Tuesday, January 16, 2007

In Which Dickens Expounds Generally Upon the Writing Practices of Philosophers

Having had to read through more than one work by a philosopher in the course of my studies, I was delighted to come across this quote from Oliver Twist dealing with the circumloquatious nature that characterizes much of the writing to be found under that subject. Another amusing aspect of this quote is that it is employed to illustrate to the reader the manner in which a couple young pick-pockets exit the scene of a crime and return to their base.
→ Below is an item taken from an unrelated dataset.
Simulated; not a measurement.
{"formula": "Ge", "space_group": "Fd-3m", "property": "a dopant's or impurity's charge states, levels and formation energy", "of": {"defect": "Te on Ge's site"}, "series": ["Guests on Ge's site in Ge (Fd-3m)", "Te on Ge's site in different crystals"], "results": {"r²SCAN": {"method": {"name": "r²SCAN supercell at one k-point, searched from several starting structures in PBEsol, corrected for its size, and set against HSE06's band edges, with the energies of the states that are stable or nearly so from a larger supercell of 128 atoms", "program": "VASP 6.6.1 for the supercells and the alignment of the band edges, and our DFT code for the host's permittivities, gap in HSE06 and competing phases, with our own scripts for the search, the relaxations and the size correction", "known_error": "As it's run here, against 16 measured levels of s and p elements on a site (12 in Si or Ge), this method was 0.09 eV off on average, or 7% of the gap (34% at worst), where guessing mid-gap is 31% off. That passed our mark. It gave no value for 2 more. For impurities of all sorts it missed our pass mark in Ge, since it lacked over a fifth of the levels and it often mistook the change from one guest to another: 29 levels were 24% of the gap off on average, and mostly too high. The tests of the method as it's run here weren't blind: the calculation, and our rules for which values count, were refined after results on those cases had been seen, though nothing was fitted to them. Formation energies were checked only for 8 interstitial 3d metals in Si, and were 0.43 eV (16%) from measured ones on average, and mostly too low.", "formation_energies": "They are VASP's, all lowered by 0.03 eV, which is our DFT code's difference from it on single points at a charge of +2, each with its own elements. That is because VASP's PAW files here are lighter."}, "values": {"host_band_gap_in_HSE06_eV": 0.76, "stable_charges": [2, 1, 0], "transition_levels": [{"charges": "+2/+1", "above_valence_band_eV": 0.43, "below_conduction_band_eV": 0.33}, {"charges": "+1/0", "above_valence_band_eV": 0.76, "below_conduction_band_eV": 0.0}], "formation_energy_with_fermi_level_at_valence_band_top_eV": {"+2": 1.21, "+1": 1.64, "0": 2.4, "-1": 3.63, "-2": 4.6}, "formation_energy_with_fermi_level_in_mid_gap_eV": 1.96, "growth_for_these_energies": {"favours_the_defect": "most", "chemical_potentials_from_elements_at_0_K_eV": {"Te": -0.13, "Ge": 0.0}, "in_equilibrium_with": ["solid GeTe from Alexandria"]}, "unpaired_electrons": {"+2": 0, "+1": 1, "0": 0}, "capture_of_a_carrier": {"charge_before": 1, "captures": "hole", "zero_phonon_line_eV": 0.43, "relaxation_energy_eV": 0.13, "mean_phonon_energy_meV": 26, "huang_rhys_factor": 5.1, "classical_barrier_to_nonradiative_capture_eV": 0.17, "emission_peak_if_radiative_eV": 0.3, "emission_width_at_300_K_eV": 0.2}}, "bader_charges": {"method": "Bader's partition of r²SCAN's density in our DFT code, on VASP's structures and spins, in units of e. They are usually much smaller than formal charges.", "by_the_cell's_charge": {"+2": {"guest": -0.25, "atom_that_it_replaces": 0.0, "nearest_neighbours": [{"element": "Ge", "count": 4, "mean_charge": 0.11, "in_the_perfect_crystal": 0.0}]}, "+1": {"guest": -0.21, "atom_that_it_replaces": 0.0, "nearest_neighbours": [{"element": "Ge", "count": 4, "mean_charge": 0.05, "in_the_perfect_crystal": 0.0}]}, "0": {"guest": -0.2, "atom_that_it_replaces": 0.0, "nearest_neighbours": [{"element": "Ge", "count": 3, "mean_charge": 0.07, "in_the_perfect_crystal": 0.0}]}}}, "second_code": {"method": "Our DFT code repeated the stable states in r²SCAN as single points on VASP's structures and spins, with its own PAW files and its own energies of the elements. It then searched each for a lower electronic state, with the spin free and the atoms held. The structures, the band edges, any change in a larger supercell and any hydrogen-like estimate are taken from the first calculation, so those aren't checked.", "levels_above_valence_band": {"(+2/+1)": {"VASP_eV": 0.43, "dft_eV": 0.44, "difference_as_percent_of_the_gap": 1.2}, "(+1/0)": {"VASP_eV": 0.76, "dft_eV": 0.75, "difference_as_percent_of_the_gap": -1.1}}, "formation_energy_from_the_elements_in_mid_gap": {"VASP_eV": 1.86, "dft_eV": 1.83, "difference_as_percent": -1.5}, "search_by_charge": {"+2": "It found no state more than 0.05 eV lower.", "+1": "It found no state more than 0.05 eV lower.", "0": "It found no state more than 0.05 eV lower."}}, "g0w0": {"method": "Our DFT code ran G₀W₀ from r²SCAN, without spin–orbit coupling, on the host's own cell, with a k-mesh of 4×4×4, and on the defect's closed shells, with the supercell's 54 sites and one k-point. A closed shell's quasiparticle gives the level with the atoms held, and our own code corrects that for the cell's size, taking its charge as a point. VASP's energy of the relaxation that follows is added where an electron leaves, and subtracted where one arrives. A level that takes several electrons at once is the mean of its steps. These levels weren't converged in the cell's size or checked against measurements, and a d or f level can depend strongly on the functional from which G₀W₀ starts.", "host's_gap_eV": 0.74, "levels": {"(+2/+1)": {"r²SCAN's_level_as_percent_of_HSE06's_gap": 57, "G₀W₀'s_level_above_its_valence_band_eV": 0.55, "as_percent_of_its_gap": 74, "steps": [{"from_charge": 2, "to_charge": 1, "G₀W₀'s_level_with_the_atoms_held_eV": 0.63, "r²SCAN's_relaxation_energy_eV": 0.09, "change_in_a_larger_supercell_eV": 0.01}]}, "(+1/0)": {"r²SCAN's_level_as_percent_of_HSE06's_gap": 100, "G₀W₀'s_level_above_its_valence_band_eV": 0.78, "as_percent_of_its_gap": 105, "steps": [{"from_charge": 0, "to_charge": 1, "G₀W₀'s_level_with_the_atoms_held_eV": 0.1, "r²SCAN's_relaxation_energy_eV": 0.62, "change_in_a_larger_supercell_eV": 0.07}]}}}}, "HSE06": {"method": {"name": "HSE06 supercell at one k-point, with the atoms relaxed from where r²SCAN left them after a search in PBEsol, and corrected for its size, with r²SCAN's changes of energy in a larger supercell of 128 atoms", "program": "Our DFT code, after the semilocal runs in VASP 6.6.1, with our own scripts for the search, the relaxations and the size correction", "known_error": "As it's run here, against 18 measured levels of s and p elements on a site (13 in Si or Ge), this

As the primary feature of such a retreat must be to evade detection, the parallel is quite enjoyable to those, as mentioned above, forced to read through such rabbit-trails found within the writings of certain venerable philosophers:

If I wanted any further proof of the strictly philosophical nature of the conduct of these young gentlemen in their very delicate predicament, I should at once find it in the fact (also recorded in the foregoing part of this narrative), of their quitting the pursuit, when the general attention was fixed upon Oliver; and making immediately for their home by the shortest possible cut. Although I do not mean to assert that it is usually the practice of renowned and learned sages, to shorten the road to any great conclusion (their course indeed being rather to lengthen the distance, by various circumlocutions and discursive staggerings, like unto those in which drunken men under the pressure of a too mighty flow of ideas, are prone to indulge); still, I do mean to say, and do say distinctly, that it is the invariable practice of many mighty philosophers, in carrying out theories, to evince great wisdom and foresight in providing against every possible contingency which can be supposed at all likely to affect themselves. Thus, to do a great right, you may do a little wrong; and you may take any means which the end to be attained will justify; the amount of the right, or the amount of the wrong, or indeed the distinction between the two, being left entirely to the philosopher concerned, to be settled and determined by his clear, comprehensive, and impartial view of his own partial case.